Ankara, July 25, 2015/ Independent Balkan News Agency
Hundreds of arrests of members of ISIS and the PKK in the whole country
Police bans peace march in Istanbul, in honor of the victims of Suruc
By Manolis Kostidis
Situation in southeastern Turkey, northern Iraq and northern Syria is becoming increasingly complicated as Turkish F-16 fighters continue to hit ISIS targets, while at the same time have began air strikes against PKK bases on Mount Kandil in northern Iraq.
With these operations Ankara is trying to balance ISIS with the PKK and to show that the fight against terrorism will not only target jihadists.
Turkish Prime Minister Ahmet Davutoglu spoke on the phone with the president of the autonomous region of northern Iraq Masud Barzani and said that “Turkey will continue to resort to all means as long as the PKK continues its activity”.
About the same time, however, PKK rebels broke into the construction site of the power station in Silopi and after burning destroying the machines took 15 employees as hostages.
Davutoglu, after saying that ISIS is responsible for the suicide attack on Suruç that resulted in 34 deaths, claimed that “the PKK is trying to create chaos in response to those events. From June 7, 281 terrorist actions and 121 armed attacks, 15 hostage situations etc. have been carried out. They tried to create the impression that there is a government chaos.

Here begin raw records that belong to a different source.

Ge 5.998 5.777 5.733
Ge 10.011 5.779 5.699
Ge 3.998 9.262 5.718
Ge 7.99 9.266 5.71
Ge 12 -4.652 5.775
Ge 1.972 12.716 5.775
Ge 3.93 2.269 5.889
Ge 8.015 -2.33 6.539
Ge 12.043 -2.314 6.528
Ge 10.016 1.143 6.545
Ge 8.013 4.626 6.545
Ge 12 4.598 6.529
Ge 1.99 8.106 6.539
Ge 5.999 8.102 6.545
Ge 9.983 8.092 6.528
Ge 4.018 11.585 6.528
Ge 6.009 1.15 6.6
Ge 4.001 4.628 6.601
Ge 1.854 1.07 6.78
O 1.306 0.752 8.678
Ge 8.047 -2.306 9.017
Ge 3.994 -2.196 8.992
Ge 10.076 1.136 9.019
Ge 0.096 4.555 8.992
Ge 8.019 4.629 9.025
Ge 12.02 4.648 8.995
Ge 2.027 8.12 9.017
Ge 10.036 8.085 8.994
Ge 6.023 8.157 9.019
Ge 5.991 1.216 9.074
Ge 4.05 4.58 9.074
Ge 1.91 -0.945 9.68
Ge 0.139 2.124 9.679
Ge 8.055 -4.618 9.841
Ge 10.104 -1.214 9.834
Ge 6.047 -1.114 9.838
Ge 3.837 2.215 9.781
Ge 8.052 2.303 9.849
Ge 2.059 5.792 9.838
Ge 6.021 5.82 9.848
Ge 10.02 5.784 9.84
Ge 0.029 9.283 9.841
Ge 4.002 9.355 9.834
Ge 2.025 -1.046 12.2
Ge 0.107 2.275 12.199
Ge 4.086 2.359 12.225
Ge 8.067 -4.624 12.29
Ge 10.076 -1.15 12.284
Ge 6.033 -1.146 12.29
Ge 8.063 2.327 12.298
Ge 2.024 5.796 12.29
Ge 6.048 5.818 12.298
Ge 10.053 5.803 12.294
Ge 0.03 9.297 12.29
Ge 4.042 9.3 12.284
Ge 10.118 -3.489 13.039
Ge 2.038 10.505 13.04
Ge 6.055 -3.46 13.114
Ge 0.011 0.006 13.121
Ge 8.051 0.001 13.108
Ge 4.04 0.059 13.098
Ge 2.071 3.469 13.098
Ge 6.061 3.499 13.12
Ge 10.066 3.487 13.12
Ge 0.031 6.973 13.114
Ge 4.026 6.971 13.108
Ge 8.053 6.973 13.12
Ge 10.086 -3.482 15.549
Ge 2.028 10.475 15.549
Ge 6.048 -3.469 15.593
Ge 0.017 0.009 15.602
Ge 4.03 0.014 15.582
Ge 8.054 0.004 15.591
Ge 2.028 3.482 15.582
Ge 6.051 3.493 15.597
Ge 10.059 3.486 15.6
Ge 0.02 6.971 15.593
Ge 4.031 6.972 15.591
Ge 8.05 6.967 15.6
Ge 8.066 -4.622 16.401
Ge 10.065 -1.163 16.401
Ge 2.028 -1.142 16.42
Ge 6.039 -1.148 16.414
Ge 0.026 2.326 16.42
Ge 4.039 2.331 16.413
Ge 8.053 2.323 16.423
Ge 2.026 5.803 16.414
Ge 6.039 5.811 16.423
Ge 10.055 5.805 16.426
Ge 0.031 9.296 16.401
Ge 4.026 9.296 16.401
Ge 8.051 -4.628 18.867
Ge 2.017 -1.152 18.88
Ge 6.034 -1.153 18.878
Ge 10.055 -1.164 18.867
Ge 0.012 2.322 18.88
Ge 4.029 2.325 18.875
Ge 8.043 2.319 18.881
Ge 2.02 5.801 18.878
Ge 6.03 5.804 18.881
Ge 10.045 5.799 18.888
Ge 0.018 9.285 18.867
Ge 4.021 9.289 18.867
Ge 10.051 -5.793 19.701
Ge 4.025 -2.31 19.702
Ge 8.046 -2.314 19.698
Ge 2.021 1.166 19.7
Ge 6.032 1.164 19.705
Ge 10.058 1.16 19.683
Ge 0.013 4.639 19.702
Ge 4.025 4.64 19.705
Ge 8.033 4.637 19.709
Ge 2.02 8.123 19.698
Ge 6.034 8.129 19.683
Ge 0.01 11.599 19.701
Ge 10.046 1.155 22.147
Ge 6.024 8.121 22.147
Ge 4.015 -2.314 22.166
Ge 8.039 -2.321 22.163
Ge 2.009 1.159 22.162
Ge 6.021 1.158 22.169
Ge 0.004 4.632 22.166
Ge 4.014 4.634 22.169
Ge 8.017 4.628 22.176
Ge 12.047 4.636 22.163
Ge 2.01 8.121 22.163
Ge 10.039 8.113 22.163
Ge 6.024 -3.476 22.978
Ge 10.048 -3.485 22.994
Ge 0.001 -0.001 22.983
Ge 8.036 0 22.976
Ge 10.036 3.471 22.976
Ge 0.003 6.954 22.978
Ge 4.019 6.958 22.976
Ge 8.025 6.954 22.976
Ge 2.007 10.443 22.994

A periodic cell with the fault and a point defect at one site (167 Ge and 1 O atoms), relaxed in r2SCAN:
168
Lattice="12.0491 -6.9566 0 0 13.9131 0 0 0 22.9983" pbc="T T T"
Ge 6.029 -3.481 2.43
Ge 10.046 -3.481 2.43
Ge 0.003 0 2.42
Ge 4.016 0 2.42
Ge 8.037 -0.002 2.43
Ge 2.009 3.476 2.419
Ge 6.022 3.476 2.429
Ge 10.039 3.476 2.43
Ge 0.001 6.96 2.43
Ge 4.018 6.959 2.43
Ge 8.031 6.954 2.43
Ge 2.009 10.438 2.431
Ge 2.01 -1.153 3.243
Ge 6.026 -1.16 3.24
Ge 10.046 -1.162 3.25
Ge 0.007 2.316 3.242
Ge 4.013 2.316 3.241
Ge 8.03 2.317 3.25
Ge 2.01 5.796 3.239
Ge 6.023 5.794 3.25
Ge 10.043 5.797 3.239
Ge 8.039 -4.64 3.25
Ge 0.002 9.279 3.25
Ge 4.018 9.279 3.25
Ge 8.046 -4.644 5.713
Ge 6.019 -1.157 5.698
Ge 10.052 -1.166 5.713
Ge 2.008 -1.07 5.698
Ge 0.077 2.274 5.697
Ge 3.941 2.275 5.695
Ge 8.022 2.312 5.713
Ge 2.008 5.79 5.698
Ge 6.014 5.791 5.713
Ge 10.046 5.799 5.697
Ge 0.002 9.288 5.713
Ge 4.016 9.288 5.714
Ge 10.081 -5.79 6.503
Ge 3.991 -2.289 6.504
Ge 8.032 -2.317 6.515
Ge 5.987 1.167 6.502
Ge 10.042 1.16 6.521
Ge 0.013 4.6 6.503
Ge 4.005 4.601 6.502
Ge 8.035 4.639 6.514
Ge 2.01 8.113 6.515
Ge 6.026 8.117 6.521
Ge 0.027 11.624 6.503
Ge 2.012 1.161 6.769
Ge 10.16 -5.832 8.984
Ge 8.053 -2.331 8.994
Ge 3.985 -2.197 8.985
Ge 5.904 1.128 8.984
Ge 10.041 1.158 9
Ge 0.09 4.55 8.984
Ge 3.93 4.549 8.984
Ge 8.013 4.626 8.993
Ge 2.009 8.139 8.994
Ge 6.024 8.116 9
Ge 0.03 11.713 8.985
Ge 8.106 -4.657 9.82
Ge 6.043 -1.17 9.83
Ge 10.095 -1.215 9.819
Ge 7.959 2.299 9.819
Ge 5.971 5.743 9.819
Ge 2.009 5.818 9.829
Ge 10.021 5.785 9.831
Ge 0.02 9.347 9.819
Ge 3.996 9.35 9.82
Ge 2.005 -0.883 9.871
O 2 1.155 9.854
Ge 0.241 2.177 9.869
Ge 3.773 2.178 9.864
Ge 8.042 -4.643 12.272
Ge 6.022 -1.157 12.284
Ge 10.051 -1.165 12.272
Ge 2.008 -1.129 12.316
Ge 0.028 2.303 12.314
Ge 3.989 2.303 12.31
Ge 8.025 2.313 12.272
Ge 2.009 5.793 12.284
Ge 6.016 5.793 12.272
Ge 10.044 5.799 12.285
Ge 0 9.285 12.272
Ge 4.017 9.286 12.273
Ge 6.03 -3.478 13.097
Ge 10.047 -3.483 13.092
Ge 4.021 -0.003 13.147
Ge 8.035 -0.006 13.097
Ge 2.008 3.483 13.147
Ge 6.018 3.474 13.089
Ge 10.035 3.478 13.097
Ge 0.003 6.96 13.097
Ge 4.012 6.961 13.097
Ge 8.03 6.951 13.098
Ge 12.044 6.953 13.149
Ge 2.007 10.441 13.093
Ge 6.028 -3.48 15.58
Ge 10.047 -3.483 15.579
Ge 4.02 -0.003 15.618
Ge 8.036 -0.003 15.58
Ge 2.008 3.481 15.618
Ge 6.018 3.474 15.576
Ge 10.037 3.476 15.58
Ge 0.001 6.959 15.579
Ge 4.016 6.96 15.58
Ge 8.029 6.953 15.58
Ge 12.046 6.954 15.62
Ge 2.008 10.441 15.579
Ge 8.036 -4.64 16.403
Ge 12.048 -4.636 16.426
Ge 6.034 -1.164 16.414
Ge 10.045 -1.161 16.403
Ge 4.02 2.32 16.425
Ge 8.031 2.316 16.402
Ge 2.009 5.806 16.414
Ge 6.022 5.795 16.402
Ge 10.033 5.792 16.414
Ge 0 9.278 16.403
Ge 4.018 9.278 16.403
Ge 2.009 12.75 16.426
Ge 8.034 -4.639 18.863
Ge 12.047 -4.637 18.881
Ge 6.028 -1.162 18.871
Ge 10.042 -1.162 18.862
Ge 4.019 2.319 18.88
Ge 8.032 2.318 18.862
Ge 2.009 5.8 18.871
Ge 6.024 5.795 18.862
Ge 10.038 5.794 18.871
Ge 0.001 9.275 18.863
Ge 4.016 9.275 18.863
Ge 2.009 12.749 18.881
Ge 4.02 -2.322 19.69
Ge 8.036 -2.321 19.686
Ge 2.009 1.159 19.691
Ge 6.029 1.157 19.69
Ge 10.041 1.159 19.679
Ge 0 4.641 19.69
Ge 4.018 4.641 19.69
Ge 8.031 4.636 19.686
Ge 12.047 4.634 19.69
Ge 2.009 8.118 19.687
Ge 6.025 8.115 19.679
Ge 10.038 8.114 19.69
Ge 8.035 -2.32 22.146
Ge 2.009 1.158 22.148
Ge 6.028 1.158 22.148
Ge 10.041 1.159 22.141
Ge 0 4.64 22.148
Ge 4.019 4.639 22.148
Ge 8.033 4.636 22.145
Ge 2.009 8.116 22.146
Ge 6.025 8.115 22.141
Ge 10.039 8.115 22.148
Ge -0.001 11.591 22.149
Ge 4.019 11.591 22.149
Ge 6.028 -3.482 22.967
Ge 10.042 -3.478 22.968
Ge 4.02 -0.002 22.962
Ge 8.037 -0.002 22.967
Ge 2.01 3.48 22.962
Ge 6.027 3.478 22.967
Ge 10.04 3.475 22.967
Ge 0 6.959 22.967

The situation is further complicated by the operations of the police across Turkey, which has arrested 125 persons with links to ISIS and the PKK! Among those arrested is a person suspected of being a senior ISIS member in Istanbul.
At the same time, the Prefecture of Istanbul banned a long march in honor of the victims in Suruç. The “Path of Peace” as it was called was being planned for Sunday, but was banned as a “provocation act”, but also because “there are concerns for the route of the march”, as the prefecture said.
Political analyst of the Turkish newspaper Hürriyet Cengiz Çandar wonders, “if on the occasion of cooperating with the US in combating ISIS, attacks might also target the PKK, which is also characterised as a terrorist organization, and even extended against the HDP (the pro-Kurdish party in Turkey) and the PYD ( Kurds of northern Syria). All these might result in the increase of the anti-Kurdish sentiment. These are the questions that are caused by the government’s attitude”.
In the elections of June 7 the pro-Kurdish HDP had received 13% of the vote, electing 81 MPs, and became the main factor that caused the fall of the AKP from power and led to the “freezing” of Recep Tayip Erdogan’s plans to change the Constitution, granting him more executive powers.